Extract every line of the material below and reproduce it faithfully.

- Given material:
□ □ □

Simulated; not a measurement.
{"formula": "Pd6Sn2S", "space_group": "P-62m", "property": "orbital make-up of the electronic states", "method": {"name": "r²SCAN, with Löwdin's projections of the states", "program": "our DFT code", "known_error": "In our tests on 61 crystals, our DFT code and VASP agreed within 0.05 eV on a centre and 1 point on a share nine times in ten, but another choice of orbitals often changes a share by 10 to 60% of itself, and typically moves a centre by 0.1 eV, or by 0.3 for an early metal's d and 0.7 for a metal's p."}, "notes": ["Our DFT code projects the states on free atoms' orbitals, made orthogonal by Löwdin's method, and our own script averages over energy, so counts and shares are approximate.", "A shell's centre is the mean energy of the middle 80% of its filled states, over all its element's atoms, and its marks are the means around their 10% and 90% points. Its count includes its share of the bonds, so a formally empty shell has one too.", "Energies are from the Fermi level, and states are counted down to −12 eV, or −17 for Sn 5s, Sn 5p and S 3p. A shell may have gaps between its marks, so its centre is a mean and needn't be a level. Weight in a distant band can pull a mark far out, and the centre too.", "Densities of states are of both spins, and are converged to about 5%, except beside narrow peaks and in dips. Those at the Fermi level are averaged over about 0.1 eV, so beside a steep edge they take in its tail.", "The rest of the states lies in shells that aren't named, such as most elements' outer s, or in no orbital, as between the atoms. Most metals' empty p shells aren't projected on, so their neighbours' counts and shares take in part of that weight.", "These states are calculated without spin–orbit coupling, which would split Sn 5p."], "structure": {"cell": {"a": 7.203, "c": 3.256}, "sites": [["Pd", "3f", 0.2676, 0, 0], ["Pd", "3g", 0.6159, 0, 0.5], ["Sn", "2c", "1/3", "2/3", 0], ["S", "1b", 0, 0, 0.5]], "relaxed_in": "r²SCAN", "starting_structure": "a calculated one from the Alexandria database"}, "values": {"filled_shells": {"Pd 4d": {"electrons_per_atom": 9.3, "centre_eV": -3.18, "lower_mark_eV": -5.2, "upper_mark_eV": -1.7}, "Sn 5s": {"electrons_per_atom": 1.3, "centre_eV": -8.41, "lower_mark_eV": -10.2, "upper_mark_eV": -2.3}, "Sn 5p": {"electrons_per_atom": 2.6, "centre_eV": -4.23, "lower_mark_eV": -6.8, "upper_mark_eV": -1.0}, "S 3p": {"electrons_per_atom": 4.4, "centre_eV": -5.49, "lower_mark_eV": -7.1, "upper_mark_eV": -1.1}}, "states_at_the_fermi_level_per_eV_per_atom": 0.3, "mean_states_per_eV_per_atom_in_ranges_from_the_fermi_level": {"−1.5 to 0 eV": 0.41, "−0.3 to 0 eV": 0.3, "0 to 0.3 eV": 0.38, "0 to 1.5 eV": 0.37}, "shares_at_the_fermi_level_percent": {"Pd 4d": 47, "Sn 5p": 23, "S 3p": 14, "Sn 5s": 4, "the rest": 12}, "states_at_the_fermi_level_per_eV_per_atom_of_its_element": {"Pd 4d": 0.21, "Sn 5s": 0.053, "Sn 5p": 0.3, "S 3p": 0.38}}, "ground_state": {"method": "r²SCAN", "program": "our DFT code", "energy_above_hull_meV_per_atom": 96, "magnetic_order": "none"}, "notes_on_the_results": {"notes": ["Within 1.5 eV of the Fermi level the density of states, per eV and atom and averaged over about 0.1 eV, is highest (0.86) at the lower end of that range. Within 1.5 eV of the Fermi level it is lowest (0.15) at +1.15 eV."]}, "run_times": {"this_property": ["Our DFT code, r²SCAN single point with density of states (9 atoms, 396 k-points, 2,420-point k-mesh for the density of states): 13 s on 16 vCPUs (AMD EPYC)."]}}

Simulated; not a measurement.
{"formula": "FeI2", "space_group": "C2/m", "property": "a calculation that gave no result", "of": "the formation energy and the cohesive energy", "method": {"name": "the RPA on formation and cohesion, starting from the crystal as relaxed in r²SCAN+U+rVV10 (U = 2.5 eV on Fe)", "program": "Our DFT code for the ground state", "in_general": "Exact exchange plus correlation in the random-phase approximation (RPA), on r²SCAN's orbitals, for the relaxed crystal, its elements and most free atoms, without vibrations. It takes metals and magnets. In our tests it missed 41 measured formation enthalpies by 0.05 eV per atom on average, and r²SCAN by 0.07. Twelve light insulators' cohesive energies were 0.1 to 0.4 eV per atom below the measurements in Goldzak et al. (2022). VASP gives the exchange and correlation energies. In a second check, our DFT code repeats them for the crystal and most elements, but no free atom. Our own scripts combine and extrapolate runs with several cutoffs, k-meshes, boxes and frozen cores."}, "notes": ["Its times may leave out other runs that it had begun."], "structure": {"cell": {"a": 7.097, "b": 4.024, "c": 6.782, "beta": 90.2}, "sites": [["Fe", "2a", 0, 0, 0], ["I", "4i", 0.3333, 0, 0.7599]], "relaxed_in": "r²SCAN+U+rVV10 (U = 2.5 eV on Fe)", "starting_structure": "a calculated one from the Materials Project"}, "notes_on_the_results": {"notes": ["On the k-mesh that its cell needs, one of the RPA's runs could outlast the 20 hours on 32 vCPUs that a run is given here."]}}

□ □ □

- Exercise response:
Simulated; not a measurement.
{"formula": "Pd6Sn2S", "space_group": "P-62m", "property": "orbital make-up of the electronic states", "method": {"name": "r²SCAN, with Löwdin's projections of the states", "program": "our DFT code", "known_error": "In our tests on 61 crystals, our DFT code and VASP agreed within 0.05 eV on a centre and 1 point on a share nine times in ten, but another choice of orbitals often changes a share by 10 to 60% of itself, and typically moves a centre by 0.1 eV, or by 0.3 for an early metal's d and 0.7 for a metal's p."}, "notes": ["Our DFT code projects the states on free atoms' orbitals, made orthogonal by Löwdin's method, and our own script averages over energy, so counts and shares are approximate.", "A shell's centre is the mean energy of the middle 80% of its filled states, over all its element's atoms, and its marks are the means around their 10% and 90% points. Its count includes its share of the bonds, so a formally empty shell has one too.", "Energies are from the Fermi level, and states are counted down to −12 eV, or −17 for Sn 5s, Sn 5p and S 3p. A shell may have gaps between its marks, so its centre is a mean and needn't be a level. Weight in a distant band can pull a mark far out, and the centre too.", "Densities of states are of both spins, and are converged to about 5%, except beside narrow peaks and in dips. Those at the Fermi level are averaged over about 0.1 eV, so beside a steep edge they take in its tail.", "The rest of the states lies in shells that aren't named, such as most elements' outer s, or in no orbital, as between the atoms. Most metals' empty p shells aren't projected on, so their neighbours' counts and shares take in part of that weight.", "These states are calculated without spin–orbit coupling, which would split Sn 5p."], "structure": {"cell": {"a": 7.203, "c": 3.256}, "sites": [["Pd", "3f", 0.2676, 0, 0], ["Pd", "3g", 0.6159, 0, 0.5], ["Sn", "2c", "1/3", "2/3", 0], ["S", "1b", 0, 0, 0.5]], "relaxed_in": "r²SCAN", "starting_structure": "a calculated one from the Alexandria database"}, "values": {"filled_shells": {"Pd 4d": {"electrons_per_atom": 9.3, "centre_eV": -3.18, "lower_mark_eV": -5.2, "upper_mark_eV": -1.7}, "Sn 5s": {"electrons_per_atom": 1.3, "centre_eV": -8.41, "lower_mark_eV": -10.2, "upper_mark_eV": -2.3}, "Sn 5p": {"electrons_per_atom": 2.6, "centre_eV": -4.23, "lower_mark_eV": -6.8, "upper_mark_eV": -1.0}, "S 3p": {"electrons_per_atom": 4.4, "centre_eV": -5.49, "lower_mark_eV": -7.1, "upper_mark_eV": -1.1}}, "states_at_the_fermi_level_per_eV_per_atom": 0.3, "mean_states_per_eV_per_atom_in_ranges_from_the_fermi_level": {"−1.5 to 0 eV": 0.41, "−0.3 to 0 eV": 0.3, "0 to 0.3 eV": 0.38, "0 to 1.5 eV": 0.37}, "shares_at_the_fermi_level_percent": {"Pd 4d": 47, "Sn 5p": 23, "S 3p": 14, "Sn 5s": 4, "the rest": 12}, "states_at_the_fermi_level_per_eV_per_atom_of_its_element": {"Pd 4d": 0.21, "Sn 5s": 0.053, "Sn 5p": 0.3, "S 3p": 0.38}}, "ground_state": {"method": "r²SCAN", "program": "our DFT code", "energy_above_hull_meV_per_atom": 96, "magnetic_order": "none"}, "notes_on_the_results": {"notes": ["Within 1.5 eV of the Fermi level the density of states, per eV and atom and averaged over about 0.1 eV, is highest (0.86) at the lower end of that range. Within 1.5 eV of the Fermi level it is lowest (0.15) at +1.15 eV."]}, "run_times": {"this_property": ["Our DFT code, r²SCAN single point with density of states (9 atoms, 396 k-points, 2,420-point k-mesh for the density of states): 13 s on 16 vCPUs (AMD EPYC)."]}}

Simulated; not a measurement.
{"formula": "FeI2", "space_group": "C2/m", "property": "a calculation that gave no result", "of": "the formation energy and the cohesive energy", "method": {"name": "the RPA on formation and cohesion, starting from the crystal as relaxed in r²SCAN+U+rVV10 (U = 2.5 eV on Fe)", "program": "Our DFT code for the ground state", "in_general": "Exact exchange plus correlation in the random-phase approximation (RPA), on r²SCAN's orbitals, for the relaxed crystal, its elements and most free atoms, without vibrations. It takes metals and magnets. In our tests it missed 41 measured formation enthalpies by 0.05 eV per atom on average, and r²SCAN by 0.07. Twelve light insulators' cohesive energies were 0.1 to 0.4 eV per atom below the measurements in Goldzak et al. (2022). VASP gives the exchange and correlation energies. In a second check, our DFT code repeats them for the crystal and most elements, but no free atom. Our own scripts combine and extrapolate runs with several cutoffs, k-meshes, boxes and frozen cores."}, "notes": ["Its times may leave out other runs that it had begun."], "structure": {"cell": {"a": 7.097, "b": 4.024, "c": 6.782, "beta": 90.2}, "sites": [["Fe", "2a", 0, 0, 0], ["I", "4i", 0.3333, 0, 0.7599]], "relaxed_in": "r²SCAN+U+rVV10 (U = 2.5 eV on Fe)", "starting_structure": "a calculated one from the Materials Project"}, "notes_on_the_results": {"notes": ["On the k-mesh that its cell needs, one of the RPA's runs could outlast the 20 hours on 32 vCPUs that a run is given here."]}}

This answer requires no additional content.